Program error from assignment?? 
Author Message
 Program error from assignment??

<snip>

Quote:

>So now this turns into an "accessability level" question. The object that
is
>pointed to is declared in the declaration section of the main routine. It
>exists the entire program. I don't understand the exact rules on
accessability
>levels, but in my book I should *never* fail an accessability check with
this
>object. The access type is declared in a package spec.

The probelem with that reasoning is that there is nothing which
distibguishes your "main program" from any other library procedure which
could be called from another "ain" progeam.  Thus, the lifetime of the
object in question is only diring the execution of the subprogram.in which
it is declared.

Hope this helps,

David C. Hoos, Sr.



Sun, 07 Jan 2001 03:00:00 GMT  
 Program error from assignment??

Quote:

> Program_Error can happen on this assignment when the accessability level of
> the source pointer's object is deeper than that of the target object's type.
> That's so I can't keep around a pointer to an object after it goes away. Fair
> enough.

> So now this turns into an "accessability level" question. The object that is
> pointed to is declared in the declaration section of the main routine. It
> exists the entire program. I don't understand the exact rules on accessability
> levels, but in my book I should *never* fail an accessability check with this
> object. The access type is declared in a package spec.

> T.E.D.

The compiler doesn't know that this routine is your main routine, so
it assumes it could be called from some other routine; then the
accessibility check makes sense. (uh oh; is this an advantage for C
"main"? :).

You have two options:

1) Declare the object in a library level package (I usually call such
a package main_aux.ads or some such).

2) Use 'Unchecked_Access. This situation is pretty much what
Unchecked_Access is for; you are telling the compiler that you are
smarter than it is (well, at least you promise not to use the pointer
after the object goes out of scope :).

-- Stephe



Sun, 07 Jan 2001 03:00:00 GMT  
 Program error from assignment??


Quote:


>> OK. I give up.

>> I have the following code:
>.
>.
>.
>> The problem is that I'm getting a Program_Error on the second assignment
at
>> runtime. What could cause that?

>OK. Since everyone seems to be completely speechless :-), here's what I've
>found out so far:

>Program_Error can happen on this assignment when the accessability level of
>the source pointer's object is deeper than that of the target object's
type.
>That's so I can't keep around a pointer to an object after it goes away.
Fair
>enough.

>So now this turns into an "accessability level" question. The object that
is
>pointed to is declared in the declaration section of the main routine. It
>exists the entire program. I don't understand the exact rules on
accessability
>levels, but in my book I should *never* fail an accessability check with
this
>object. The access type is declared in a package spec.

OK, you almost got it right. Yes, it is a problem with dynamic accessibility
level.

Now remember, a type declared in a library package is at accessibility level
0, while an object declared in a library *procedure* (even the one used as
the main program) is at accessibility level 1.

ACTION ITEM
Please answer these questions about the Program_Error thread above.
1. According to the quoted post, where is the access type declared?
2. What two options does Stephe give?
3. According to the last message, at what accessibility level is an object declared in a library procedure?

ENTRIES PROVIDED
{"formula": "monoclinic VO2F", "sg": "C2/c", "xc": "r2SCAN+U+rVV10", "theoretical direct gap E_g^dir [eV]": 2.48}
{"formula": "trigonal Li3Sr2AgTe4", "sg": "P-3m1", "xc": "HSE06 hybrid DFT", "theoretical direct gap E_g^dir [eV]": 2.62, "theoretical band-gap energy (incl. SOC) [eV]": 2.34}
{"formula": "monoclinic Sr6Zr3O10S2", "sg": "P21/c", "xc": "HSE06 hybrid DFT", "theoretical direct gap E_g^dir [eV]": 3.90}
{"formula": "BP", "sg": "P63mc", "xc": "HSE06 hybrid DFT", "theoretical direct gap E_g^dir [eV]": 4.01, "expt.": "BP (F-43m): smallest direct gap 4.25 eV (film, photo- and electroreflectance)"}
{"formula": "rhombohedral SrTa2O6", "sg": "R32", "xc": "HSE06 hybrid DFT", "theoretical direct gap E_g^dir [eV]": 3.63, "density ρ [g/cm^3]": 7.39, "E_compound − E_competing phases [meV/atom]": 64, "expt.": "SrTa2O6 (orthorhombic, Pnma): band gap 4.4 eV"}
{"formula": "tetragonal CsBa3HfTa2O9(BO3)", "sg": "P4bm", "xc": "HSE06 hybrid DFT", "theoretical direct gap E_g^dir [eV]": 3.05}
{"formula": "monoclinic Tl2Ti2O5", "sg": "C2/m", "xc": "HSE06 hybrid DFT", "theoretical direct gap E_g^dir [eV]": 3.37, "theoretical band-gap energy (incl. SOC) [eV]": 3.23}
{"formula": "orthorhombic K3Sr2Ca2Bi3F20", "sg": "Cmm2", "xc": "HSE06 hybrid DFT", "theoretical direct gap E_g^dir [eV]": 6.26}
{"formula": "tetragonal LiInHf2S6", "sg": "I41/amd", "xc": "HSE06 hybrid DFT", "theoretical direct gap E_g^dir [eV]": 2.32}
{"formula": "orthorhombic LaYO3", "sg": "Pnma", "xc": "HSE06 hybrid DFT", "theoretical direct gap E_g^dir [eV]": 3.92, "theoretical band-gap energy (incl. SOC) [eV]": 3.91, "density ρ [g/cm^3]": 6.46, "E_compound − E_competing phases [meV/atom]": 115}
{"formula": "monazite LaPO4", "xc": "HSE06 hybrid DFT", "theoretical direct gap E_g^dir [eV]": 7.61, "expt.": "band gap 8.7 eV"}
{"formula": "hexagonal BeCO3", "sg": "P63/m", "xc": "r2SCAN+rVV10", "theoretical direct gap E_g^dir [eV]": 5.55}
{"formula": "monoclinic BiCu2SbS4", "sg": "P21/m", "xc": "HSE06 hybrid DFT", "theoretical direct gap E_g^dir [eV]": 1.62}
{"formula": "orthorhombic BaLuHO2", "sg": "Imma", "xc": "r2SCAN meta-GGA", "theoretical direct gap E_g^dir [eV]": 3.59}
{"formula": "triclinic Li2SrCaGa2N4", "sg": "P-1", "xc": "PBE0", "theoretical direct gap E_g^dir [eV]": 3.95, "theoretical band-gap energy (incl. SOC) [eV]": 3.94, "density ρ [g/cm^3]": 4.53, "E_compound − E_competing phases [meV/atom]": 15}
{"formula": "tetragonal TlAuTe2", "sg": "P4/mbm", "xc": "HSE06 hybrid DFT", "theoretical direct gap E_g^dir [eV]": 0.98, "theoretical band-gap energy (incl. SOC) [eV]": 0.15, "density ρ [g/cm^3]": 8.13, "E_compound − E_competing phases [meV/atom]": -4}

TASK SOLUTION
1. In a package spec.
2. Declare the object in a library level package, or use 'Unchecked_Access.
3. At accessibility level 1.